> _WORK INSTRUCTIONS_:
Word for word, transcribe the data below from the line with "A: The theoretical" to the line with "[HSE06+D3(BJ)] SnGeSb4Te8 (space", keeping both of those lines.

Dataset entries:
━━━
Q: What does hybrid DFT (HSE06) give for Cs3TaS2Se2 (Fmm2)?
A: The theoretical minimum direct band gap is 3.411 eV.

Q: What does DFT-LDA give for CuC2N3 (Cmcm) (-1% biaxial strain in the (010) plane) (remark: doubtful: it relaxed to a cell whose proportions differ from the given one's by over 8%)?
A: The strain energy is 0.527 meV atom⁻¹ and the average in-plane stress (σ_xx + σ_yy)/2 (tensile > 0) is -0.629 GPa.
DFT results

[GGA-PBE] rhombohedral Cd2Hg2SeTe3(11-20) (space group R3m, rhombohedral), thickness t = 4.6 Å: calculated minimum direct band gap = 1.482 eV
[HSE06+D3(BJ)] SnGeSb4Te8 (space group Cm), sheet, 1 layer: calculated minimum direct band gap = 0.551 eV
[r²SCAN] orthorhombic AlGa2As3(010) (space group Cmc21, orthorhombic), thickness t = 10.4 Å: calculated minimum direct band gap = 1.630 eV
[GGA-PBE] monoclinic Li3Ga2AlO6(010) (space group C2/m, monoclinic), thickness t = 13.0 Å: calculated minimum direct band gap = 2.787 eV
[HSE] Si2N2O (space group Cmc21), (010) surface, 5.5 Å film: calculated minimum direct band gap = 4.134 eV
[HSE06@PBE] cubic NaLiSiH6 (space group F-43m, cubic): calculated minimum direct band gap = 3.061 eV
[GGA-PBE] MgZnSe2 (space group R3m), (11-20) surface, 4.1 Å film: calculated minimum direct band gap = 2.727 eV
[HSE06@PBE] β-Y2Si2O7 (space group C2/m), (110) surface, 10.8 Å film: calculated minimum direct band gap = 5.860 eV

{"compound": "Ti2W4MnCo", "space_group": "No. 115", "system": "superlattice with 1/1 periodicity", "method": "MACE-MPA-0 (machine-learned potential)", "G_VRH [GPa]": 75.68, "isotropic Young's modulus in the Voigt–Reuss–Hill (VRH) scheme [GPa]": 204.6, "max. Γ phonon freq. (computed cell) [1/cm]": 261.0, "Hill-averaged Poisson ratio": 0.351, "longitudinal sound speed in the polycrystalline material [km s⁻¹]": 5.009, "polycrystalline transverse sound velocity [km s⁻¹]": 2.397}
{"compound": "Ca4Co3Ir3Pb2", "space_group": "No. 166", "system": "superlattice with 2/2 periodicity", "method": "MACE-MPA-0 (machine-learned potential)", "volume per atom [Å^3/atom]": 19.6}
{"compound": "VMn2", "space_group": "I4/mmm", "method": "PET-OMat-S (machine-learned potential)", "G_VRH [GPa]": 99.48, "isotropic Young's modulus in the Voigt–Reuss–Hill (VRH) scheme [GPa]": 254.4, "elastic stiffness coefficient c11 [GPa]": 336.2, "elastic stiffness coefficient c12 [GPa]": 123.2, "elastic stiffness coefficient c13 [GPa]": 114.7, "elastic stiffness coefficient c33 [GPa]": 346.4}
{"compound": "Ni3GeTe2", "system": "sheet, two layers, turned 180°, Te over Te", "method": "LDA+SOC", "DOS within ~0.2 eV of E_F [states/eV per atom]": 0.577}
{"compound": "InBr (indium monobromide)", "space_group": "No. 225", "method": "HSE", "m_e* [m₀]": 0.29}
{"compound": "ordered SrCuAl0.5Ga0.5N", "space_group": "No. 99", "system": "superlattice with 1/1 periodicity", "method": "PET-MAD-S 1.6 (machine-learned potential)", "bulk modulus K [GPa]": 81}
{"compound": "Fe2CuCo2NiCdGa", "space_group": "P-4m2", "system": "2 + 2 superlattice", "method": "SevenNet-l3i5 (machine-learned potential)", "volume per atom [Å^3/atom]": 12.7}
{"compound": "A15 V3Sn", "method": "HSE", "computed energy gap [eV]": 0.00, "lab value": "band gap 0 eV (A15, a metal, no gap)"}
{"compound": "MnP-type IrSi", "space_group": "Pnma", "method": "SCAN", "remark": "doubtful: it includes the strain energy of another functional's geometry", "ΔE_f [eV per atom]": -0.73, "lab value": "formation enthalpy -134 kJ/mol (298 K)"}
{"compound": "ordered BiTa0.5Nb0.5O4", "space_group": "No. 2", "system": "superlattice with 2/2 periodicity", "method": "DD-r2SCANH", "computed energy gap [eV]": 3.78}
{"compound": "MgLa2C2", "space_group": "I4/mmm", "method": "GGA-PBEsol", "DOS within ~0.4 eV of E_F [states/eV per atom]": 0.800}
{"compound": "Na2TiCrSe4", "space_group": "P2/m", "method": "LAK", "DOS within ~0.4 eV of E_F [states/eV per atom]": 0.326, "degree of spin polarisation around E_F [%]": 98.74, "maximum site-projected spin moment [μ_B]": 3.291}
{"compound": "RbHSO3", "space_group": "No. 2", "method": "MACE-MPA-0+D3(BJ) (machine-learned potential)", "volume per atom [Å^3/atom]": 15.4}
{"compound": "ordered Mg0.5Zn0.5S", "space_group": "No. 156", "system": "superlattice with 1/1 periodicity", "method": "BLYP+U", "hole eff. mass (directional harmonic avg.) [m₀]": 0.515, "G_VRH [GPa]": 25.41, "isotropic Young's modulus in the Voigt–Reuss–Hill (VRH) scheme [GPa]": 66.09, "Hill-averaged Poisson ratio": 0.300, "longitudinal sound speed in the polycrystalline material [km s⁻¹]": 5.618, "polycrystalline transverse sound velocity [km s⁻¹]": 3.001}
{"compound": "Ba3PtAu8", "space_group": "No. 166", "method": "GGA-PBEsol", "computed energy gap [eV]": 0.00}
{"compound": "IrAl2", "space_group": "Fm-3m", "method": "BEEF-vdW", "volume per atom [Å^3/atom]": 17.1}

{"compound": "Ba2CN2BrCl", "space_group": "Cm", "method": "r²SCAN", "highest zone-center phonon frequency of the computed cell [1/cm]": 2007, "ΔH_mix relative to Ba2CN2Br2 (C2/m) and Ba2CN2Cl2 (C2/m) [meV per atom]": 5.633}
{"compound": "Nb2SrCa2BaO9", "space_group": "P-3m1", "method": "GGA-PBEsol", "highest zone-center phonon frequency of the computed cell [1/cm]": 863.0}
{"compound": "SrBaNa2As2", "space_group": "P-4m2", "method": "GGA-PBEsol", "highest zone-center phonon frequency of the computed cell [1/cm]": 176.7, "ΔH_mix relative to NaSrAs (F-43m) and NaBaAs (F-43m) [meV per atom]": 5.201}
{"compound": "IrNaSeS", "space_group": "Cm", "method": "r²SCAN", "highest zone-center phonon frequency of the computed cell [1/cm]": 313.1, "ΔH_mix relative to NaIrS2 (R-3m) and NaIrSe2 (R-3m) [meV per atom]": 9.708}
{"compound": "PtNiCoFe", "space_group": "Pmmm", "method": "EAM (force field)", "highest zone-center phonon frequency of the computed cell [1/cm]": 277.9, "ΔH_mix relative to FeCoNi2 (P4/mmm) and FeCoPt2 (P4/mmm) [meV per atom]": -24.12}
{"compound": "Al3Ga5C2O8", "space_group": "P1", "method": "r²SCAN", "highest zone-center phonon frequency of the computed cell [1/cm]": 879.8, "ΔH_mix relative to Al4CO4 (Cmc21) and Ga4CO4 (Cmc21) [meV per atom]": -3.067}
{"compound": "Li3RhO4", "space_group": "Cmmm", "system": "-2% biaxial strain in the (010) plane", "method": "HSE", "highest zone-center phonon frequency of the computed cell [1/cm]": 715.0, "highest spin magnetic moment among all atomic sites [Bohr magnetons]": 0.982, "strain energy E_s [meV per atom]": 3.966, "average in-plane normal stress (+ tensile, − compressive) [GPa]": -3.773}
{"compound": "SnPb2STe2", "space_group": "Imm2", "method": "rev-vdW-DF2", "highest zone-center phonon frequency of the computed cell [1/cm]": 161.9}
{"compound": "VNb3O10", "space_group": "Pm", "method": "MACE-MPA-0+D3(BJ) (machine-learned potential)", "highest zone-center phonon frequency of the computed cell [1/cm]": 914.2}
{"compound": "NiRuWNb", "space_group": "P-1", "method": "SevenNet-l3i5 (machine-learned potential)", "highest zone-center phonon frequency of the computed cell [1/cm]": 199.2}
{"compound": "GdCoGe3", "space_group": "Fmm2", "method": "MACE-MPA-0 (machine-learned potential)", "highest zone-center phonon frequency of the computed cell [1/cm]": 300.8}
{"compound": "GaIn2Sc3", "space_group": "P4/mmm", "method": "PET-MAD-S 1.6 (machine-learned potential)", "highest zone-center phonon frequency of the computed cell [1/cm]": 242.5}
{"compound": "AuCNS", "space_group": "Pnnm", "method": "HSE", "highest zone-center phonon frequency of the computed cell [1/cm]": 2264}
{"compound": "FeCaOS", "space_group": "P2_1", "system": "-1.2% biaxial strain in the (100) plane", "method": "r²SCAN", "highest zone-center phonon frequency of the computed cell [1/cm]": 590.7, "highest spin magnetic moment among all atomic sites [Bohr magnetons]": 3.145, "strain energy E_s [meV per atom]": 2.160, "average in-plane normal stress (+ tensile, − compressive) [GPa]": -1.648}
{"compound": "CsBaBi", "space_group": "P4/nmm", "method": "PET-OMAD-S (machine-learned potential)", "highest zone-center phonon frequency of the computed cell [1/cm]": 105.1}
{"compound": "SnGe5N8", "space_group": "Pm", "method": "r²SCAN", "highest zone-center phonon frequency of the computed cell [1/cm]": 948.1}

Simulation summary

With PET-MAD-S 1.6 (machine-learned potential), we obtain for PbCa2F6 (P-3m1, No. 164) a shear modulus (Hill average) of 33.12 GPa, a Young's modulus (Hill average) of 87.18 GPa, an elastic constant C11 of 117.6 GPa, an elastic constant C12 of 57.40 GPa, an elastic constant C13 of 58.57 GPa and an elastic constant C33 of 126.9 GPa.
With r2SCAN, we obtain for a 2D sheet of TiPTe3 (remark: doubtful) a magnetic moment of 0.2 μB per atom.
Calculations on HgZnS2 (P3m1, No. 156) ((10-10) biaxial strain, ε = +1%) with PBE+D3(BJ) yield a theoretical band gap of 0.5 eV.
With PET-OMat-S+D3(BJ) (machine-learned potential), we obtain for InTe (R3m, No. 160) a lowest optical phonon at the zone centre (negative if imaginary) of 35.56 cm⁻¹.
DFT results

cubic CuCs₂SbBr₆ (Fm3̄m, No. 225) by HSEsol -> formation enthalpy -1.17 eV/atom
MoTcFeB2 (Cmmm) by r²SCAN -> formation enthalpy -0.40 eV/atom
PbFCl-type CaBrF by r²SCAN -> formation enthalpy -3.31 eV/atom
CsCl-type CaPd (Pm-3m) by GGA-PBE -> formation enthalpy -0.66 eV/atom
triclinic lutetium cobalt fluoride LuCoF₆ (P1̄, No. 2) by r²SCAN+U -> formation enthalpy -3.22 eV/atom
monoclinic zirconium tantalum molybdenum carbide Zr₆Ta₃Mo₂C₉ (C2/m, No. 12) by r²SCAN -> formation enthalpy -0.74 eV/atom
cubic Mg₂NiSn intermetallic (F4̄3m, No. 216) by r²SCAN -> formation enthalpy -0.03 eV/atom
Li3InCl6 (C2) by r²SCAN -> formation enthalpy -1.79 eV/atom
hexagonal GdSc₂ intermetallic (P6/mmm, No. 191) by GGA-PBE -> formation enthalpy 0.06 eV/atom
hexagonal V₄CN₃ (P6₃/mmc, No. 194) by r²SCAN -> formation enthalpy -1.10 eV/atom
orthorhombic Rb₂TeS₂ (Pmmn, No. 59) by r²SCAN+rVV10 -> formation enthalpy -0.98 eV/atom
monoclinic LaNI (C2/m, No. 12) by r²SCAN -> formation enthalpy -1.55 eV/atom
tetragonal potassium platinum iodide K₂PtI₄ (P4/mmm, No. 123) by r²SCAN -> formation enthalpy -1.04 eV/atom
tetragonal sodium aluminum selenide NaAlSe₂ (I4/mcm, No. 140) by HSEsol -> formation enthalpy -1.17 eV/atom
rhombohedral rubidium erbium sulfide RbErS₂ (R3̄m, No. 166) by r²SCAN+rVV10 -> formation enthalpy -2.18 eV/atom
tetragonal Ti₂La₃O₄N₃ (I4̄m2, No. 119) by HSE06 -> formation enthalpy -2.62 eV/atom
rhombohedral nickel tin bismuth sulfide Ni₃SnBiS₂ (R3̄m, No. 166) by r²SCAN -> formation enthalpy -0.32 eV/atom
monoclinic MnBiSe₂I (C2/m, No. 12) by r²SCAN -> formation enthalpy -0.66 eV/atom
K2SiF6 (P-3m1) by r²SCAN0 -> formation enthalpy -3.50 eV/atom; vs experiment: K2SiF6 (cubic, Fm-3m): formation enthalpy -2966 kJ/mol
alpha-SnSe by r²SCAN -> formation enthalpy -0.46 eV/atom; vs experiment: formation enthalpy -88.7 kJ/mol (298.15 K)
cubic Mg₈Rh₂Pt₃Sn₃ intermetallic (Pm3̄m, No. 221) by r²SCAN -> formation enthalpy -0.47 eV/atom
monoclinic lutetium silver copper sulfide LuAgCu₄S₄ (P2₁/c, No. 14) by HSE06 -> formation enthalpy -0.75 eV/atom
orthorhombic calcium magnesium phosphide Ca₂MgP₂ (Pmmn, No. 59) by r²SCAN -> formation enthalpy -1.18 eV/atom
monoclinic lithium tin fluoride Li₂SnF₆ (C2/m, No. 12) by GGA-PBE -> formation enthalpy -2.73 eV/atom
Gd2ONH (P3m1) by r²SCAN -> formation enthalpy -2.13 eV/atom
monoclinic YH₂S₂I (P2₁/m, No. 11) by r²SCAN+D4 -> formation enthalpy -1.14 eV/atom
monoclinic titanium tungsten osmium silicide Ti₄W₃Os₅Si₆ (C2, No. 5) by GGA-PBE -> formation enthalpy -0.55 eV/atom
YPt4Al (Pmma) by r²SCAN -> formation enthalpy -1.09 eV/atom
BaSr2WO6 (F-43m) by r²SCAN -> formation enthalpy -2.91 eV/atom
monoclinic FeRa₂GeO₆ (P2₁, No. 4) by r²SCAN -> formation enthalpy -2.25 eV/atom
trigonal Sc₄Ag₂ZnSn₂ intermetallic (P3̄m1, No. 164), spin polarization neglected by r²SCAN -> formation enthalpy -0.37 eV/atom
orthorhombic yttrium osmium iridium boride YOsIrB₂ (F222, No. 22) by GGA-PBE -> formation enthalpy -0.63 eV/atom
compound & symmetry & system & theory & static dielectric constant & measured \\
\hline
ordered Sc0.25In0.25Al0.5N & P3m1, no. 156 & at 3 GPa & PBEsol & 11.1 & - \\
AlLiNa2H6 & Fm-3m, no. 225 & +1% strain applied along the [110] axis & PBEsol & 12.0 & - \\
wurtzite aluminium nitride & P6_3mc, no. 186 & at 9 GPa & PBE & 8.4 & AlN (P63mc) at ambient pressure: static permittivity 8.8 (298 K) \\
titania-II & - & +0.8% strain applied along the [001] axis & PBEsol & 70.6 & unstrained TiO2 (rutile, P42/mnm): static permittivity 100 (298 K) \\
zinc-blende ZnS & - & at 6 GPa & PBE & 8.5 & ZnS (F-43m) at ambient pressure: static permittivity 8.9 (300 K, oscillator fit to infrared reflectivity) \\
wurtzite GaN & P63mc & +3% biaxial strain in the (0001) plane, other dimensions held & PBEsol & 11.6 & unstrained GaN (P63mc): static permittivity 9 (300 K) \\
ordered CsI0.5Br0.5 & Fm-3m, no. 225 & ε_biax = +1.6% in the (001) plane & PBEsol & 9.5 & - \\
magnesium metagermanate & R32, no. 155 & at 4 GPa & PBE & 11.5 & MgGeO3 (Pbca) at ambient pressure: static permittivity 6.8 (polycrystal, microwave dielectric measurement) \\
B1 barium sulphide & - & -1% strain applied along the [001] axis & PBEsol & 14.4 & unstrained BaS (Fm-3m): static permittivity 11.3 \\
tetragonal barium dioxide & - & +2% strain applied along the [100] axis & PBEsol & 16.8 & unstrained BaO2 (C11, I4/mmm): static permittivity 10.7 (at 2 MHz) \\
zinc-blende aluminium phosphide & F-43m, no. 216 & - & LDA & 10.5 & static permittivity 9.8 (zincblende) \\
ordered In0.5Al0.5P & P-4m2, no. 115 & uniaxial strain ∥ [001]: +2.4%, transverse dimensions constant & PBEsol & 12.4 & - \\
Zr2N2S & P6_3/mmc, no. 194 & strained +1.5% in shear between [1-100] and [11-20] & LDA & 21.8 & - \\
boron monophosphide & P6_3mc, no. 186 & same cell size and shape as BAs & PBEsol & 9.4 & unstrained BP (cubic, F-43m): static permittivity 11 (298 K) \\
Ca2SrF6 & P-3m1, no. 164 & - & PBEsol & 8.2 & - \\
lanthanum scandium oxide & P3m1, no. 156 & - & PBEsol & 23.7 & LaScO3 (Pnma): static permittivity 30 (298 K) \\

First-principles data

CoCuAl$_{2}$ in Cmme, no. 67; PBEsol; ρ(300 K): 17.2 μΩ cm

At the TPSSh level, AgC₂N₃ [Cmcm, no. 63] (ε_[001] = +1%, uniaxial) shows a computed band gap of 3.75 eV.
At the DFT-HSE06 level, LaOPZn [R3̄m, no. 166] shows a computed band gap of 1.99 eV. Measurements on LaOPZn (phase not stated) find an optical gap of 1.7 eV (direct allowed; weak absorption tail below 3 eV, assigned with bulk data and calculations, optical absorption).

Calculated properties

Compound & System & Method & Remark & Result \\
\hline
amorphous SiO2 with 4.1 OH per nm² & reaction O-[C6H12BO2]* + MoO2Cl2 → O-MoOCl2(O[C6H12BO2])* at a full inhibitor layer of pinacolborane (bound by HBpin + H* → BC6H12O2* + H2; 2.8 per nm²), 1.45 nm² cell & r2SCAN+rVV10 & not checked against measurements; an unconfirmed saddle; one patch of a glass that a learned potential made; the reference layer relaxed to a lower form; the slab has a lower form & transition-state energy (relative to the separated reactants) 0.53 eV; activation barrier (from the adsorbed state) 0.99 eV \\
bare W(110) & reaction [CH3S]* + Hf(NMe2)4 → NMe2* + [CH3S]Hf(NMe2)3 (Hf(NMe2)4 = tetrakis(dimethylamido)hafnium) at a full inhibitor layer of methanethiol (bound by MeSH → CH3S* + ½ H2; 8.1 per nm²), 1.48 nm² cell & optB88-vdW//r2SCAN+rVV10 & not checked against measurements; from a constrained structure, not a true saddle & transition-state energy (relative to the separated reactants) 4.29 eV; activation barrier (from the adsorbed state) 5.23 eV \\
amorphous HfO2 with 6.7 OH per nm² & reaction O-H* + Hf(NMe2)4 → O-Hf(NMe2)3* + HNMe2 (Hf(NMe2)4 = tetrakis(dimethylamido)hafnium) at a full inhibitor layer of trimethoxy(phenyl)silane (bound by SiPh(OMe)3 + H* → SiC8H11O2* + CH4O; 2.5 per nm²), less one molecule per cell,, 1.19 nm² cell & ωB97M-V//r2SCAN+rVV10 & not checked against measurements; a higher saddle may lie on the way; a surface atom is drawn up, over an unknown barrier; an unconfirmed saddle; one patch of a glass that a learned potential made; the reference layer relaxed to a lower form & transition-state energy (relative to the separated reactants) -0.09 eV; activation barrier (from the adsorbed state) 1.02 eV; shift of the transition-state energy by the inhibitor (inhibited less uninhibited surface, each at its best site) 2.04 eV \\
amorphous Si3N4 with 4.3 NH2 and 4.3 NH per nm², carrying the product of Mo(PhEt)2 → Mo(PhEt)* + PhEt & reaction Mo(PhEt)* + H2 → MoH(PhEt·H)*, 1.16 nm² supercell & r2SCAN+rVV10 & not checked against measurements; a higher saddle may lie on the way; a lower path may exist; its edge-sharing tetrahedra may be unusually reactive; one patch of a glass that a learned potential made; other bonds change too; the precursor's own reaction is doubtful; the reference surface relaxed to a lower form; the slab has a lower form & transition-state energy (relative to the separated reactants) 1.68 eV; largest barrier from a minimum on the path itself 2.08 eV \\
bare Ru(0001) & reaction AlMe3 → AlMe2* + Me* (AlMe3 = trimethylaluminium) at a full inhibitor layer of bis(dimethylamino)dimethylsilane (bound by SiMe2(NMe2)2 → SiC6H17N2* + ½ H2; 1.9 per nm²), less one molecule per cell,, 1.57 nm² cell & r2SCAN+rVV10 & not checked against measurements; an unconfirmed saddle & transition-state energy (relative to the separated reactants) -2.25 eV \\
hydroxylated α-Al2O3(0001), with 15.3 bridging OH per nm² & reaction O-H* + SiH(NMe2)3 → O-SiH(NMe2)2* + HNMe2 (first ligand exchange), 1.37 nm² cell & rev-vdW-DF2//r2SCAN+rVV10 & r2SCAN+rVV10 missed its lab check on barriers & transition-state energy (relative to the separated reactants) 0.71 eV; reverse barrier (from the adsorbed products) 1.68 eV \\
━━━
> _EXERCISE SOLUTION_:
A: The theoretical minimum direct band gap is 3.411 eV.

Q: What does DFT-LDA give for CuC2N3 (Cmcm) (-1% biaxial strain in the (010) plane) (remark: doubtful: it relaxed to a cell whose proportions differ from the given one's by over 8%)?
A: The strain energy is 0.527 meV atom⁻¹ and the average in-plane stress (σ_xx + σ_yy)/2 (tensile > 0) is -0.629 GPa.
DFT results

[GGA-PBE] rhombohedral Cd2Hg2SeTe3(11-20) (space group R3m, rhombohedral), thickness t = 4.6 Å: calculated minimum direct band gap = 1.482 eV
[HSE06+D3(BJ)] SnGeSb4Te8 (space group Cm), sheet, 1 layer: calculated minimum direct band gap = 0.551 eV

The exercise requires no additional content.